Virtually all inventory systems these days are computerized. The computer can be programmed to produce a cycle count notice in the following cases:
- When the record shows a low or zero balance on hand; it is easier to count fewer items.
- When the record shows a positive balance but a backorder was written (indicating a discrepancy).
- After some specified level of activity.
- To signal a review based on the importance of the item, as in the ABC system.
The easiest time for stock to be counted is when there is no activity in the stockroom or on the production floor. This means on the weekends or during the second or third shift, when the facility is less busy. If this is not possible, more careful logging and separation of items are required to count inventory while production is going on and transactions are occurring.
The counting cycle depends on the available personnel. Some organizations schedule regular stockroom personnel to do the counting during lulls in the regular working day. Other companies hire private firms that come in and count inventory. Still other firms use full-time cycle counters who do nothing but count inventory and resolve differences with the records. Although this last method sounds expensive, many firms believe that it is actually less costly than the usual hectic annual inventory count generally performed during the two- or three-week annual vacation shutdown.
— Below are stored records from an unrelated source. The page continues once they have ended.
Calculated properties

With r2SCAN, we obtain for the CoV5(031) surface (space group #65) a surface formation energy of 2.80 J/m².

Calculations on the CuPtY(001) surface (space group #62) with r2SCAN yield a surface formation energy of 1.48 J/m².

Calculations on the C14 Fe2Zr(10-10) surface with r2SCAN yield a work function Φ of 3.74 eV.

With r²SCAN+rVV10, we obtain for Al3CuP2Se2 (space group #115) a mean atomic volume of 20.9 Å3/atom.

With r2SCAN, we obtain for Mn20W3C6 (space group #166) a formation energy from the elements of 0.09 eV atom⁻¹.

With r2SCAN, we obtain for the Ba3Si4P6(001) surface (space group #11) a surface formation energy of 0.65 J/m².

Calculations on Ba2AgScO4 (space group P4/mmm) with AFQMC on cohesion (with the RPA's size correction) yield an AFQMC cohesive energy of 5.372 eV atom⁻¹ and a relative correlation contribution to the cohesive energy of 38 %.

Calculations on BaAlSi5O2N7 (space group P1) with AFQMC on cohesion (with the RPA's size correction) yield an AFQMC cohesive energy of 6.07 eV atom⁻¹ and a relative correlation contribution to the cohesive energy of 34.5 %.

Calculations on the Ruddlesden-Popper FeSr2O4(001) surface with r2SCAN yield a work function Φ of 2.54 eV.

With the RPA on formation and cohesion (on r²SCAN's orbitals), we obtain for Y3InN (space group Pm-3m) an E_coh (RPA) of 5.17 eV atom⁻¹.

With r2SCAN, we obtain for Mn3Pd5Sn2 (space group R-3m) a mean atomic volume of 16.1 Å3/atom.

Experimentally, ZnNdAsO (P4/nmm) has a band gap of 1.9 eV (optical). Calculations on ZnNdAsO (space group #129) with HSE06, without spin-orbit coupling (remark: 4f levels left out) yield a computed energy gap of the cell's light-absorbing material of 1.61 eV.

Calculations on Th4Ni2C5 (space group Pmmm) with r2SCAN yield a net magnetic moment μ of 0.00 μ_B/atom.

Calculations on BiY6Se4 (space group #63) with r2SCAN yield a net magnetic moment μ of 0.00 μ_B/atom.

With r2SCAN, we obtain for the (02-21) surface of La2PtGe3 (space group P-3m1) a work function Φ of 3.48 eV.

With HSE06, we obtain for Sn3BaS4 (space group #6) a computed direct band gap of 1.27 eV.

The question of who much error is tolerable between physical inventory and records has been much debated. Some firms strive for 100% accuracy, whereas, others accept 1, 2 or 3% error. The accuracy level often recommended by experts is + 0.2% for A items, + 1% for B items, and + 5% for C items.
Regardless of the specific accuracy decided on, the important point is that the level be dependable so that safety stocks may be provided as a cushion. Accuracy is important for a smooth production process so that customer orders can be processed as scheduled and not held up because of unavailable parts.